Winter can be a difficult time for many. After the distraction and festivity of Christmas, we get the worst of the weather and the days are still short. Whether it’s a full blown case of seasonal affective disorder, or simply frustration at the long way to go until the long, warm evenings of summer.
One of the key causes of this January and February malaise is the way the weather drives us indoors: we’re stuck in the same four walls, denied our daily doses of vitamin D, the sights and sounds of nature, the rise in heart rate of regular exercise and simply a change of scenery.
Today we’re looking at some of the ways you can face the season and enjoy outdoor time even in the coldest months of the year.
Dress the Part
A seasoned walker will tell you that there’s no bad weather, only the wrong clothes. If you want to keep on enjoying the outside world during the winter you need to dress for it.

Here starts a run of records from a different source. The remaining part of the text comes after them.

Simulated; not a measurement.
{"series": "Adsorption of pyrrole on metals with adsorbed O", "what_changes": "the metal, with its usual cover of O", "about": "These values are gathered from the members' own records, and the series may have further members that aren't given here. A pair of members is compared in the methods that have both. The methods disagree on it if two put it in opposite orders, each by more than any stated margin, and it's otherwise too close to tell if one is within that margin. Signs are counted likewise. A percentage is null where the mean size is within the margin. Agreement between methods doesn't show that they're right.", "quantities": [{"quantity": "adsorption energy, in eV", "methods_and_checks": ["Plane-wave PAW DFT, with one adsorbate in a periodic slab's cell. A learned potential proposed the poses, r²SCAN+rVV10 relaxed the best, and the other functionals took its lowest structure, which they relaxed again on metals and left as it was elsewhere, so another form may be lower in them. Each value is for the lowest structure found in which the adsorbate stays whole, counted from the clean slab and the free adsorbate, and is negative for binding. A member that reacted in every start has no such value, and is missing. Reactions weren't searched for and no barrier was calculated, so a member with no remark on a lower product may be only metastable too. Members can also differ in their cell, as each one's coverage shows, and unlike surfaces in their slab's thickness and in how fully they're ended."], "members": [{"member": "Mo(110), with half a layer of O in threefold hollows (2×1)", "note": "0.9 per nm²; C partly bonded to the surface's Mo at 2.78 Å, hydrogen-bonded; its class is unchecked against measurements", "r²SCAN+rVV10": -1.05, "rev-vdW-DF2": -0.89, "vdW-DF2": -0.7}, {"member": "W(110), with half a layer of O in threefold hollows (2×1)", "note": "0.9 per nm²; C partly bonded to the surface's W at 2.81 Å, hydrogen-bonded; its class is unchecked against measurements", "r²SCAN+rVV10": -0.96, "rev-vdW-DF2": -0.81, "vdW-DF2": -0.64}, {"member": "Ir(111), with a quarter layer of O in fcc hollows (2×2)", "note": "1.0 per nm²; C bonded to the surface's O at 1.34 Å, with 2 Ir–O bonds of the slab opened; its class is unchecked against measurements", "r²SCAN+rVV10": -2.23, "rev-vdW-DF2": -1.91, "vdW-DF2": -0.29}], "agreement": {"margin": 0.05, "all methods": {"on_each_member's_sign": {"agree": 3, "disagree": 0}, "on_each_pair's_order": {"agree": 1, "disagree": 2}}, "rev-vdW-DF2 against r²SCAN+rVV10": {"on_each_member's_sign": {"agree": 3, "disagree": 0}, "on_each_pair's_order": {"agree": 3, "disagree": 0}, "mean_difference": 0.21, "mean_absolute_difference_as_percent_of_the_mean_size": 14.9, "mean_absolute_difference_in_changes_between_members_as_percent_of_their_mean_size": 13.4}, "vdW-DF2 against r²SCAN+rVV10": {"on_each_member's_sign": {"agree": 3, "disagree": 0}, "on_each_pair's_order": {"agree": 1, "disagree": 2}, "mean_difference": 0.87, "mean_absolute_difference_as_percent_of_the_mean_size": 61.6, "mean_absolute_difference_in_changes_between_members_as_percent_of_their_mean_size": 127.6}}}]}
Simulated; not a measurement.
{"formula": "Cs2OsS4", "space_group": "P2_1/m", "property": "magnetic ground state among collinear orders", "method": {"name": "r²SCAN+rVV10", "program": "dft", "known_error": "On insulators without a U in our tests, it told rightly whether a magnet has a net moment or is an antiferromagnet in 124 of 135, missed measured ordered moments by 0.4 μB on average, and gave an order to 9 of 22 that really have none. Its competing phases and elements may have used any of our builds. Put on one zero, their energies agreed within 0.13 meV per atom in nine of ten, but about one magnetic run in fifty ended in another state."}, "notes": ["The moments are spins alone, and a site's is that within a sphere whose radius is about 0.4 of its atom's shortest bond.", "A label such as S1 counts that element's sites, in the structure's order.", "The values with spin–orbit coupling rest on a further run, with no atom moved and the spins started along c. All the others leave it out.", "Without a U, the gap in r²SCAN+rVV10 of a compound with moments on an open d shell can be several times too narrow.", "The magnetic orders were compared without spin–orbit coupling, which is strong on Os, and can change which is lowest."], "caution": "Some of these results are doubtful; see the notes after them.", "structure": {"cell": {"a": 6.945, "b": 7.115, "c": 9.894, "beta": 111.02}, "sites": [["Cs", "2e", 0.1207, 0.25, 0.3833], ["Cs", "2e", 0.2954, 0.25, 0.9817], ["Os", "2e", 0.659, 0.25, 0.76], ["S", "2e", 0.808, 0.25, 0.9956], ["S", "2e", 0.8878, 0.25, 0.6577], ["S", "4f", 0.535, 0.5039, 0.3052]], "relaxed_in": "r²SCAN+rVV10", "starting_structure": "a calculated one from the Alexandria database"}, "values": {"magnetic_order": "antiferromagnetic", "kind_of_order_is_decided_in_this_method": true, "net_moment_μB_per_formula_unit": 0.0, "site_moments_μB": {"Os": [0.71, -0.71], "S1": [0.1, -0.1], "S2": [0.11, -0.11], "S3": [0.12, -0.12]}, "with_spin_orbit": {"sizes_of_spin_moments_μB": {"Os": 0.69}}, "without_it_on_the_same_k_points": {"sizes_of_spin_moments_μB": {"Os": 0.71}}, "list_of_orders": [{"order": "the ground state's order (spins opposed in half of the Os–Os pairs at 5.99 Å, half at 6.44 Å, half at 6.90 Å and all at 6.94 Å)", "energy_meV_per_magnetic_atom": -21}, {"order": "spins opposed in half of the Os–Os pairs at 5.99 Å, half at 6.44 Å, half at 6.90 Å and none at 6.94 Å", "energy_meV_per_magnetic_atom": -21}, {"order": "spins opposed in all of the Os–Os pairs at 5.99 Å, all at 6.44 Å, all at 6.90 Å and none at 6.94 Å", "energy_meV_per_magnetic_atom": -12.1}, {"order": "spins opposed in all of the Os–Os pairs at 5.99 Å, all at 6.44 Å, none at 6.90 Å and all at 6.94 Å", "energy_meV_per_magnetic_atom": -11.9}, {"order": "parallel spins", "energy_meV_per_magnetic_atom": 0}]}, "ground_state": {"method": "r²SCAN+rVV10", "program": "dft", "energy_above_hull_meV_per_atom": 89}, "notes_on_the_results": {"notes": ["By their coarse meshes of k-points, the list's energies can be several meV off.", "The crystal's relaxation moved far from the starting structure.", "Spins are opposed in half of the Os–Os pairs at 5.99 Å and in half at 6.44 Å. The spins form (1 1 −1) layers 1.4 to 3.4 Å apart, two up and two down.", "This is the lowest state found from 16 collinear starts. The list's distances and energies, per Os, are from rougher runs with fewer k-points, on the structure relaxed from parallel spins. With the full k-points, and relaxed only where that promised a gain, this state lies 21 meV per Os below parallel spins. Relaxing this order promised next to no gain, so its structure is the one to which the parallel start relaxed. The list leaves out further states, from −8.4 up."]}}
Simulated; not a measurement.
{"formula": "Hg2Os2O7", "space_group": "Fd-3m", "property": "Mössbauer parameters", "of": {"nucleus": "189Os"}, "method": {"name": "r²SCAN", "program": "dft", "known_error": "In our tests its isomer shifts missed 5 measured ones by 0.18 mm/s on average, of a range of 5.3."}, "notes": ["The parameters are for atoms at rest. They are calculated with harder PAW data than usual. Velocities are for the γ ray of 36.2 keV. The coupling is eQVzz, for the ground level's tabulated quadrupole moment Q of +860 mb (Stone, IAEA, INDC(NDS)-0833, 2021).", "The hyperfine field rests on the calculated magnetic order, leaves out its orbital and dipolar parts, which can be as large, and isn't given as a value. It has hardly been tested at this nucleus, and may be several times off.", "The isomer shift is against a source of ¹⁸⁹Ir, from the density at the nucleus by a straight line that is fitted to the measured shifts of 5 sites. So few sites, none of them in an alloy, make the known error itself unsure, and three of them are complex ions, which we calculated in salts of our own choice. We haven't compared this nucleus's calculated couplings with measured ones.", "Spin–orbit coupling is left out, which can move the gradients at and beside Hg and Os. In our tests it moved some heavy elements' by next to nothing, and Bi's in Bi₂Se₃ by over half.", "The gradients are those of the magnetic state, whose order, uneven filling of the orbitals or slight distortion can give a site a gradient or an asymmetry that the structure's symmetry forbids.", "The gradient at Os depends on how its open d shell is filled, which spin–orbit coupling, left out here, can change. In our tests on four salts of Fe with nearly degenerate d orbitals, the splittings were mostly 1.6 to 3 times too large.", "The remaining notes are on the crystal's structure and ground state.", "Without a U, r²SCAN can turn an insulating oxide or halide with moments into a metal.", "The magnetic orders were compared without spin–orbit coupling, which is strong on Os, and can change which is lowest.", "r²SCAN can give a metal moments that are too large, or that the real one lacks, and can choose the wrong order."], "caution": "The crystal's structure or ground state is in some doubt; see the notes after the results.", "structure": {"origin_choice": 2, "cell": {"a": 10.285}, "sites": [["Hg", "16c", 0, 0, 0], ["Os", "16d", 0.5, 0.5, 0.5], ["O", "8a", 0.125, 0.125, 0.125], ["O", "48f", 0.4348, 0.125, 0.125]], "relaxed_in": "r²SCAN", "starting_structure": "a calculated one from the Materials Project"}, "values": {"sites": {"Os": {"isomer_shift_mm_per_s": 0.05, "contact_hyperfine_field_T": null}}}, "ground_state": {"method": "r²SCAN", "program": "dft", "energy_above_hull_meV_per_atom": 0, "magnetic_order": "antiferromagnetic"}, "notes_on_the_results": {"notes": ["At Os the calculation gives a contact hyperfine field of size 85.9 T.", "By Löwdin's projections, Os's d orbitals hold 5.73 electrons, and dxy + dx²−y² − (dxz + dyz)/2 − dz² is −0.01, with z along the axis of Vzz. These counts move charge from anions to cations, so they compare only between sites with like neighbours, and to about 0.03 electron. A positive imbalance makes Vzz more positive, but uneven p orbitals, which aren't counted, often outweigh it.", "The remaining notes are on the crystal's structure and ground state.", "In its magnetic order, a distortion shifts atoms by up to 0.06 Å, which is averaged out in the structure that is given."]}, "run_times": {"this_property": ["r²SCAN single point with electric field gradients, 2 runs (44 atoms, spin-polarised, 800 eV cutoff): 3.0 min (96 k-points) and 7.2 min (245 k-points) on 16 vCPUs (AMD EPYC).", "r²SCAN single point (44 atoms, 245 k-points, spin-polarised): 2.1 min on 16 vCPUs (AMD EPYC).", "Together these used 3.3 vCPU-hours."]}}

Layered outfits are the key to success here, with an inner layer that wicks moisture away from your skin, keeping you comfortable, covered by a middle layer of insulating fabric like wool, and a waterproof outer layer to keep the rain off. An outfit constructed like this will make it possible to get outside during rain, sleet and snow!
If the sheer physical pleasure of a walk outside is reduced in the winter, then you need a tighter focus and goals to motivate you! For some, it’s an exercise routine with targets to hit, for others capturing the stark beauty of winter in photography.
If you’re having difficulty finding motivation, puzzles might be the answer! There’s a thriving scene of city tours and treasure trails that has you solving mysteries by pounding the streets and looking for answers – often with regular stops in comforting cafes! If you invest in a Bristol scavenger hunt, you’ll have a brand new motivation to get out on foot and see the city!
Focus on the Opportunities
In long Scandinavian winters, people in Norway focus on the opportunities that winter brings to do something different rather than simply mourning the loss of summer, and this mindset might help you too! The experience of getting outside for leisure or exercise is different in the winter, but that doesn’t mean it’s worse.
The shorter days means it’s easier to see the dawn. Cold weather might mean the crunch of frost underfoot. If you shift your focus to the things you can only do and experience outside in the winter – even if it’s the sheer relief of a hot shower after getting soaked to the skin – then you’ll find so much more to enjoy, and less you need to simply endure.